**WARNING: possible spoilers for those who haven’t read the book!
“Little Women”‘s Meg & Amy are, I think, characters not given enough credit. The boyish Jo is the one who, flying about, grasps everyones attention, holding all the dear on-lookers enthusiasm, quickly turning into an idol among young girls. The good Beth is praised by all as the saintly, pious giver of self. But what of Meg and Amy? Meg is admired by all as the beauty of the family, and Amy as the vain artist. Despite these seemingly shallow descriptions, there is so much to their characters, yet it’s tom-boy Jo who gets all the attention of young female readers. I don’t dislike Jo, I simply believe too much emphasis is put on her. Meg and Amy put such effort into becoming better women, and it goes unrecognized by girls in rapture with ambitious tom-boy Jo. So know that this post is not to criticize Jo, but rather to put some emphasis on Meg & Amy, in the hope of drawing female readers attention to these splendid female & truly feminine characters.
From when we first meet the sisters, Meg is the motherly oldest. She sees it as her duty to financially contribute to the family while her father is away at war, she takes it upon herself to tend to her youngest sister, she is the epitome of social etiquette, is kind, gracious, gentle, warm, cordial, if a little shy. She holds standards for the rougish Jo & Laurie. Certainly she has her flaws – she is too concerned with her social standing, and is materialistic, setting her desires on pretty and expensive things.

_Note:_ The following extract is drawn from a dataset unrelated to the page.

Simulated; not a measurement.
{"formula": "Na3TmI6", "space_group": "C2", "property": "effective masses", "method": {"name": "r²SCAN+rVV10 without spin–orbit coupling or phonons, as the bare bands' conductivity masses, averaged over each edge's carriers at 300 K", "program": "Our DFT code and BoltzTraP2 26.3.1", "known_error": "We have no test with 4f electrons in the core, and in our tests against HSE06 with spin–orbit coupling, r²SCAN's mean masses were 8% off for the electrons of 12 semiconductors and 13% off for the holes of nine, which were mostly too light."}, "notes": ["A carrier's mass is the harmonic mean over directions.", "The distance to the next band is the least at one k-point, among the states within 0.1 eV of the edge.", "Spin–orbit coupling on its heavy atoms can change the masses markedly.", "Real 4f levels, which are left out, can lie within the gap, and then take the place of a band edge.", "Coordinates of k are in the reciprocal axes of the conventional cell.", "The remaining notes are on the crystal's structure and ground state.", "Tm is calculated as trivalent, with its 4f electrons held in the core, so their moment and levels are left out. Its PAW file is pslibrary's, regenerated with an added f projector that was set by agreement with VASP.", "Tm's empty 4f level may really lie below the conduction band, and narrow the gap.", "The gap in r²SCAN+rVV10 is usually too narrow, unless a real 4f level lies inside it.", "With spin–orbit coupling a gap in r²SCAN+rVV10 is usually too narrow, so it needn't be nearer the real one than the gap without.", "The ground state's values with spin–orbit coupling are our DFT code's without it, plus the changes that VASP finds in r²SCAN, since our DFT code can't add it with our PAW files that hold 4f electrons in the core."], "caution": "The crystal's structure or ground state is in some doubt; see the notes after the results.", "values": {"electron_mass_mₑ": 1.3, "electron_masses_by_direction_mₑ": {"at 14° from the normal to the bc plane": 1.1, "across that direction": 1.4}, "electron_density_of_states_mass_mₑ": 2.4, "effective_density_of_conduction_states_at_300_K_per_cm3": 9.6e+19, "conduction_bottom_at": "zone-boundary point k = (0, 1, 0)", "distance_to_the_next_conduction_band_eV": 0.09, "hole_mass_mₑ": 1.7, "hole_masses_by_direction_mₑ": {"at 4° from the normal to the ab plane": 0.94, "at 4° from a": 2.5, "along b": 3.4}, "hole_density_of_states_mass_mₑ": 2.8, "effective_density_of_valence_states_at_300_K_per_cm3": 1.2e+20, "valence_top_at": "Γ", "distance_to_the_next_valence_band_eV": 0.0}, "structure": {"cell": {"a": 7.726, "b": 13.296, "c": 7.668, "beta": 110.12}, "sites": [["Na", "2a", 0, 0, 0], ["Na", "2a", 0, 0.3353, 0], ["Na", "2b", 0, 0.8394, 0.5], ["Tm", "2a", 0, 0.6672, 0], ["I", "4c", 0.242, 0.8249, 0.2457], ["I", "4c", 0.2341, 0.6673, 0.7596], ["I", "4c", 0.2413, 0.5098, 0.2455]], "relaxed_in": "r²SCAN+rVV10", "starting_structure": "a guess, made by putting other elements into another crystal's structure, and relaxing or resizing it with learned potentials"}, "ground_state": {"method": "r²SCAN+rVV10", "program": "our DFT code", "energy_above_hull_meV_per_atom": 11, "magnetic_order_without_4f_moments": "none"}, "notes_on_the_results": {"notes": ["The remaining notes are on the crystal's structure and ground state.", "The ground state's band edges weren't searched for again with spin–orbit coupling, so its gap with that may be too wide."]}, "run_times": {"this_property": ["Our DFT code, r²SCAN+rVV10 single point with band energies, 6 runs (10 atoms, 3×3×3 k-mesh): from 12 s (bands at 46 k-points) to 46 s (bands at 320 k-points) on 16 vCPUs, summing to 2.8 min.", "BoltzTraP2, band interpolation and Boltzmann transport (10 atoms, 8 bands, 617 irreducible k-points): 39 s on 4 vCPUs (AMD EPYC).", "Together these used 47 vCPU-minutes."]}}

Amy is the spoiled youngest. She is too vain with her looks, headstrong and occasionally haughty. Yet at her tender age she is she sees the greater purpose in life. She sees the value in virtuous womanhood, and chooses to achieve it. She denies herself, understands that she must grow in love for Our Lord (and even strikes up a devotion to Our Lady via her great aunts Catholic French maid – ha HA!).
As the years pass, Meg marries the dashing Mr.Brooke, and we see her go through struggles and accomplishments. She looses her temper at John in frustration with her wifely duties, yet after consideration, she meekly apologizes and makes a firm resolution never to take the same steps that lead to her un-loving mistake. Self pity rallying up inside her, she allows her vanity to go un-checked and frivolously spends her husbands hard earned money. She immediately realizes her wrong doing, and feels atrocious when she witnesses the love and sadness in her husbands face when he discovers her lack of satisfaction. (Needless to say she sells the expensive fabric to Sally Moffat, her friend rich in money, but sadly lacking in love.) When her twins are born, months go by as she puts her husband aside to tend entirely to her babies. Eventually her mother tenderly and discretely steps in, and Meg learns yet another lesson for love. She makes adjustments and proves to John that he is needed and loved and wanted. Meg always tries her hardest to be the best woman, sister, daughter, wife, and mother, she can be. She makes plenty of mistakes, but she consistently strives to greater heights, to conquer her own self, and die to others.
Amy begins as a spoiled child and grows to be a dignified young woman. It’s when Beth is sick and Amy must stay at Great Aunt March’s when she begins to see the bigger picture in life. Her good, saintly sister is on her death bed, and Amy is heart-stricken as to what would happy if she died. She steps outside her own self, and longs to fill the void their family would have without good, gentle, pious Beth. Ultimately her sister is her inspiration, and she makes the conscious decision to grow in prayer and virtue. Her Catholic French maid sets up a little chapel for her (featuring a painting of the Blessed Mother!!), and she retires every day to pray while Aunt March takes her nap. She wishes to be a great artist someday, and drives herself to discipline and practise. She is popular with all of Laurie’s school mates, yet doesn’t allow this to play to her vanity. She goes abroad, and while there she learns about love, (looses her desire to marry rich), and aids Laurie in becoming a better man. She speaks her mind, yet knows when to bite her tongue. Without her, Laurie would not have become the man he does become – which is exactly right, for no man or woman is complete without their counter-part whom God has intended for them.
By the end of the book, both Meg and Amy have grown into beautiful women filled with love, consistently striving for virtue and loving others to the best of their ability.